Elasticated trousers and reluctant births

It's Saturday, so this morning I did a few hours at work and then had a notion, which I've been carrying about now for a little while, to buy some shoes. Some everyday kind of shoes which I can wear all the time casual like things. This is because all my boots have worn out soles. It seems a deliberate design fault. Make boots with moulded soles and when the wear out new ones have to be purchased. I got a few pairs just sitting about because the uppers are fine and I don't want to let them fall in the hands of the bin men. I took a bus ride to a town not so far away and looked around. There was nothing which really caught my eye. Nothing which said it was perfect, and I don't know what it is, when it comes to shoes or boots, I generally know what I like as soon as I see it, but of course have to try them on to confirm it. Which is probably one reason why buying shoes on the internet is a complete no go area. A bit like the purchase of Harvey to an extent. I'll certainly think twice about buying another ukulele from a web site and would highly recommend to anyone "don't do it." The shoe shop came up with zilch, but I did find some trousers which were perfect for the Fish Factory, and perfect for my waist. The reason for this is they have additional elasticated sections to them.  I have one pair at  home already and they are great to wear, I'm not strangling my stomach with a belt every time I put them on. The have a degree of give in case I have a big lunch, or tightness in case I lose weight. Though I expect eating more to be the biggest problem. I'm happy.  I texted Sparkling Eyes to tell her I was happy, but added in the text I wished I was slim and didn't get happy just because my trousers were elasticated. Sparkling read the text out to Rock Chick and Rock apparently could not help but cry of laugher. Well, she's a pregnant woman and knows what it's like having a big belly.  We have something in common. Except hers is temporary and mine seems to of been around a lot longer than nine months. How I love elastic.

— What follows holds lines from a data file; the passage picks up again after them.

SiC2O6 (C222)

This crystal was derived from SiO2 (P6222) by replacing 66.7% of the Si by C in an ordered pattern.

How was it computed?
The geometry is from PBEsol (ABINIT, 44 Ha cutoff) under symmetry constraints. Single-point runs followed with the hybrid HSE06@PBE (GPAW). Values from the machine-learned potential MACE-MPA-0 follow a separate relaxation.

Computing times, on virtual CPUs of a shared server
Method | k-points | One run
PBEsol (ABINIT) | 6×6×5 | 2 min on 6 CPUs
r2SCAN (VASP) | 6×6×5 | not given
HSE06@PBE (GPAW) | 3×3×3 | not given
MACE-MPA-0 | n/a | under 1 s on 1 CPU
One run is the wall time to compute the 9-atom cell from scratch, at fixed geometry with those k-points, plus any analysis of its bands, orbitals and charges, which differs between methods.

A machine-learned potential finds that this structure, once disturbed, distorts and gains at least 117 meV per atom. The formation energy's elemental references include diamond-cubic C.

Where are the atoms?
The crystal is orthorhombic (C222). Its primitive cell in JSON:
{"lattice_angstrom": [[-2.4255, 3.9171, 0.0], [-2.1796, -3.7751, 0.0], [0.0, 0.0, 4.9901]], "species": ["O", "O", "O", "O", "O", "O", "Si", "C", "C"], "fractional": [[0.7726, 0.5911, 0.4757], [0.2274, 0.8185, 0.8576], [0.61, 0.805, 0.1667], [0.2274, 0.4089, 0.4757], [0.7726, 0.1815, 0.8576], [0.39, 0.195, 0.1667], [0.0, 0.5, 0.6667], [0.5, 0.5, 0.3226], [0.5, 0.0, 0.0108]]}

What does the calculation predict?
Property | Method and value
Band gap (eV) | PBEsol gives 6.62, HSE06@PBE gives 8.80
Formation energy (eV/atom) | PBEsol gives −1.424, MACE-MPA-0 gives −1.503
Volume per atom (Å³) | PBEsol gives 9.81, MACE-MPA-0 gives 10.17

Rock is now in the last days of her pregnancy, Babyfro is due in about four or five days, however Rock has a sneeky suspicion Babyfro is going to be late. She thinks Baby will come when she is good and ready regardless of what Rock does or what Rock wants. So Rock sits on her large bouncing ball and bounces for hours on end hoping it will help prepare baby to shoot out. Rock has also been doing a lot of walking because the effects of gravity are recognised as an important thing when giving birth. Still Baby curls up and takes it easy, walk or bounce as much as she likes little Baby, or possibly big baby will remain defiant. There is no doubt in my mind Baby will have a stubborn streak like Rock, in a few years time it will be a babble of the Wills. Will Rock get Baby to sleep, or will Baby want to stay up? This will be the question.

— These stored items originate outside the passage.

Magnetic moments of Dy3Co3As4 (I-43d)

The starting structure is that of Sm3Au3Sb4 (I-43d), with Sm replaced by Dy, Au replaced by Co, and Sb replaced by As.

VASP relaxed the atoms and the lattice in PBE, with PBE PAW potentials (Co, As, Dy_3), a 520 eV cutoff, Gaussian smearing of 0.1 eV and 4×4×4 k-points along the computed cell's own vectors. The spins are collinear and spin–orbit coupling is left out, so no moment has an orbital part. An atom's moment is the part within a sphere round it, so the atoms' moments needn't add up to the cell's. In a test, such moments on V to Ni lay typically 0.2 to 0.4 μB from measured ordered moments. In a test, a search of spin orders like the one below ended with antiparallel spins for three in four known antiferromagnets, and with parallel ones for seven in eight ferromagnets.

Computing times, on virtual CPUs of a shared server
Method | k-points | Work | Runs | Total CPU time
PBE (VASP) | 4×4×4 | 1 cell of 20 atoms, relaxed | 4 | 3.4 h
A total includes any relaxation, mostly from another method's geometry, and further runs for band edges, spin states, other properties or references, whose cells and meshes can differ.

The 4f electrons of Dy are frozen in the core, as in Dy³⁺, so no computed moment includes theirs. By Hund's rules the free ion has 10 μB, from spin and orbit together, and a crystal's field can lower that. The PBE formation energy is against the pure elements, each relaxed by the same method, and has no fitted corrections. In a test on known compounds, such values lay typically 0.05 eV per atom from measured enthalpies, and over 0.18 in one case of ten. It doesn't show whether the crystal is stable against other compounds.

Net spin moment of the 20-atom cell, without the 4f electrons of Dy: PBE gives 4.65 μB
Formation energy: PBE gives −0.746 eV/atom
Volume: PBE gives 18.39 Å³ per atom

It has been way too many weeks since I saw Sparkling and I'm missing her somewhat bad. Being able to give her a hug is a comforting thing and I seem to be waking up hugging myself and wishing Sparkling was there.  Like Rock I to am waiting on Babyfro, when she is in this world I can book my ticket and head up to Scotland. It will be good to see everybody and the new member of the family, it however will be an experience when I'm given a nappy to change. Better take along my own peg to put on my nose, and some latex gloves. How on earth has humanity survived? I sure don't know.